Marsha Garner, 60, grew up on Beechland Road in Springfield and graduated from Washington County High School, but when a 7.3-powered earthquake hit Port-Au-Prince, Haiti last week, she was only 40 miles away from the heart of the disaster.
“A friend of mine called, and she knew that Marsha was in Haiti. I was watching another station, and she said to turn on CNN, they’ve had a big earthquake in Haiti,” Garner’s mother, Dorothy Moran of Beechland Road, said. “My first reaction, well, I didn’t have any concept of how big Haiti was, but I’ve learned a lot about it since I’ve been watching all of the news. I was not terribly upset. I was actually just calm for a while, but now it’s starting to get to me.”
Despite getting good news rather quickly that her daughter is safe following the quake, Moran said she has been staying up late at night and watching newscasts until the early morning hours, sometimes staying up until as late as 2 a.m.
“I’ve been getting about four hours of sleep the last two nights. People tell me I need to get some sleep, but I can sit here and watch TV better than I can toss and turn in bed, so I just stay up late. I’m not in Haiti, but a part of me is there.”
Garner is in Grand Goave, Haiti, as part of a group through Lifeline Christian Mission. In the days following the earthquake, her mother has received e-mails from officials with Lifeline letting her know that all is well for the missionaries, and they are continuing to help the people during the aftermath. Garner and a group of 58 people from the United States gathered in Miami, Fla., and made the trip, which Garner has made a regular part of her life. Her mother said she spends 10 days each year there, and has for the past five years. She uses vacation and personal days from her job as a records clerk with the Miami Township Police Department in Milford, Ohio, to serve the mission. While in Haiti, she helps the people of the area, especially women and children, who are in need of nutritional assistance, as well as ministering through fellowship and Bible studies.
“We rarely talk that we don’t talk about the Haitian people,” her mother said. “I’m a worrier, but Marsha is the type of person who is a very calm and comforting person. Her neighbor told me she could just see Marsha going by people, putting her arm around them and telling them everything’s going to be OK. If she thought she was still needed there, even if she had the opportunity to fly out, she would probably stay.”
While in Haiti, Moran said the missionaries always go with a prepared message for the people from Biblical scripture. She said they held a service with worship, singing and praying into the early hours of the morning last Wednesday evening, and it was well attended. Other services are also conducted especially for the women of the area.
“The women come out for a ladies’ day service, and a lot of the people walk for miles to be there,” Moran said. “The mission group gives them a theme to work with, and this year’s theme was A Tempest in a Teapot.”

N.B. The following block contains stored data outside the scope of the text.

First-principles data

[LDA] trigonal Al8Hf3Sc (P3m1), Sn substitutional on Al (site 3 of 4), 1/24 substitution (remark: doubtful: it includes the strain energy of another functional's geometry): substitution energy E_sub = 0.78 eV
[MACE-MPA-0 (machine-learned potential)] phi-In2Ag (I4/mcm), Ta substitutional on In, 1/16 substitution: substitution energy E_sub = 1.98 eV
[SOGGA] YPd4Zn8 (C2/m), Cd substituting for Zn (12-fold site), 1 in 16 (remark: doubtful: it includes the strain energy of another functional's geometry): substitution energy E_sub = 0.48 eV
[r²SCAN] rhombohedral Zr2Be17 (R-3m), Ti substitutional on Zr, 1/4 substitution: substitution energy E_sub = 0.57 eV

Simulation summary

[r²SCAN+rVV10] hexagonal Nb2AlC(0001)/fcc Pd(111): interfacial work of separation = 5.43 J m⁻², minimum distance across the interface d_min = 2.47 Å, contact potential difference Φ(Nb2AlC) − Φ(Pd) = -0.537 eV
[r²SCAN+rVV10] Fe(110) on SrO-ended SrTiO3(001) (cubic perovskite structure): equilibrium interfacial distance d0 = 2.38 Å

Task: estimate the scalar-relativistic r2SCAN result for an isolated neutral Xe–Pt atom pair (unrestricted formalism, lowest electronic state obtained).
Answer: net number of unpaired spins (1.6 Å apart) 0.00, net number of unpaired spins (1.8 Å apart) 0.00, net number of unpaired spins (2 Å apart) 0.00, net number of unpaired spins (2.2 Å apart) 0.00 and net number of unpaired spins (2.4 Å apart) 0.00

Task: estimate the scalar-relativistic PBE0 result for an isolated neutral He–B atom pair (unrestricted formalism, lowest electronic state obtained) (remark: unlike r2SCAN's).
Answer: net number of unpaired spins (0.3 Å apart) 1 and net number of unpaired spins (0.9 Å apart) 1

Q: What does scalar-relativistic r2SCAN give for an isolated neutral Mn–Cu atom pair (unrestricted formalism, lowest electronic state obtained)?
A: The net number of unpaired spins (1.3 Å apart) is 4, the net number of unpaired spins (1.4 Å apart) is 6, the net number of unpaired spins (1.5 Å apart) is 6, the net number of unpaired spins (1.6 Å apart) is 6, the net number of unpaired spins (1.8 Å apart) is 6 and the net number of unpaired spins (2 Å apart) is 6.

Task: estimate the scalar-relativistic Hartree-Fock result for an isolated pair of neutral Y and Hg atoms (lowest electronic state found, spin-unrestricted) (remark: unlike r2SCAN's).
Answer: net number of unpaired spins (0.4 Å apart) 5, net number of unpaired spins (0.6 Å apart) 3, net number of unpaired spins (0.8 Å apart) 3, net number of unpaired spins (0.9 Å apart) 3, net number of unpaired spins (1 Å apart) 3 and net number of unpaired spins (1.1 Å apart) 3

Task: estimate the scalar-relativistic r2SCAN result for an isolated neutral Rh–I atom pair (unrestricted formalism, lowest electronic state obtained).
Answer: net number of unpaired spins (1.5 Å apart) 2, net number of unpaired spins (1.6 Å apart) 2, net number of unpaired spins (1.8 Å apart) 2, net number of unpaired spins (2 Å apart) 2 and net number of unpaired spins (2.2 Å apart) 2

Task: estimate the scalar-relativistic MP2 result for an isolated pair of neutral B and Cs atoms (lowest electronic state found, spin-unrestricted) (remark: unlike r2SCAN's).
Answer: net number of unpaired spins (0.35 Å apart) 0.00 and net number of unpaired spins (0.6 Å apart) 0.00

Task: estimate the scalar-relativistic r2SCAN result for the B–B pair (neutral atoms, isolated) (unrestricted formalism, lowest electronic state obtained).
Answer: net number of unpaired spins (0.25 Å apart) 0.00, net number of unpaired spins (0.3 Å apart) 0.00, net number of unpaired spins (0.35 Å apart) 0.00, net number of unpaired spins (0.4 Å apart) 0.00, net number of unpaired spins (0.45 Å apart) 0.00 and net number of unpaired spins (0.5 Å apart) 0.00

Q: What does scalar-relativistic CCSD(T) give for an isolated neutral Na–Ru atom pair (unrestricted formalism, lowest electronic state obtained) (remark: unlike r2SCAN's)?
A: The net number of unpaired spins (0.6 Å apart) is 3 and the net number of unpaired spins (0.9 Å apart) is 3.

Task: estimate the scalar-relativistic ωB97M-V result for an isolated neutral Ti–Sr atom pair (unrestricted formalism, lowest electronic state obtained) (remark: unlike r2SCAN's).
Answer: net number of unpaired spins (1.8 Å apart) 0.00

Task: estimate the scalar-relativistic LDA result for an isolated neutral Ni–Os atom pair (unrestricted formalism, lowest electronic state obtained) (remark: unlike r2SCAN's).
Answer: net number of unpaired spins (1.5 Å apart) 2

Task: estimate the scalar-relativistic MP2 result for an isolated neutral Ca–Ge atom pair (unrestricted formalism, lowest electronic state obtained) (remark: unlike r2SCAN's).
Answer: net number of unpaired spins (0.9 Å apart) 0.00

Task: estimate the scalar-relativistic MP2 result for an isolated neutral Y–Hf atom pair (unrestricted formalism, lowest electronic state obtained) (remark: unlike r2SCAN's).
Answer: net number of unpaired spins (1.6 Å apart) 1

Garner’s interest in helping the Haitian people has rubbed off to her mother, who has also started to help by sponsoring a child there. Garner has been able to meet the children she and her mother sponsor, and even deliver gifts to them personally. Garner sponsors a young boy named Jon Berlyn, age 7, while her mother sponsors 12-year-old James Khris Mattheiu. Garner was able to present shoes, shirts and other gifts to the children on a recent visit, and even get photos of the children enjoying their gifts.
Traveling and serving the mission is an option, but Moran said there are other ways to assist the people of Haiti. She said anyone who wants to know more about helping can contact her at (859) 284-5228.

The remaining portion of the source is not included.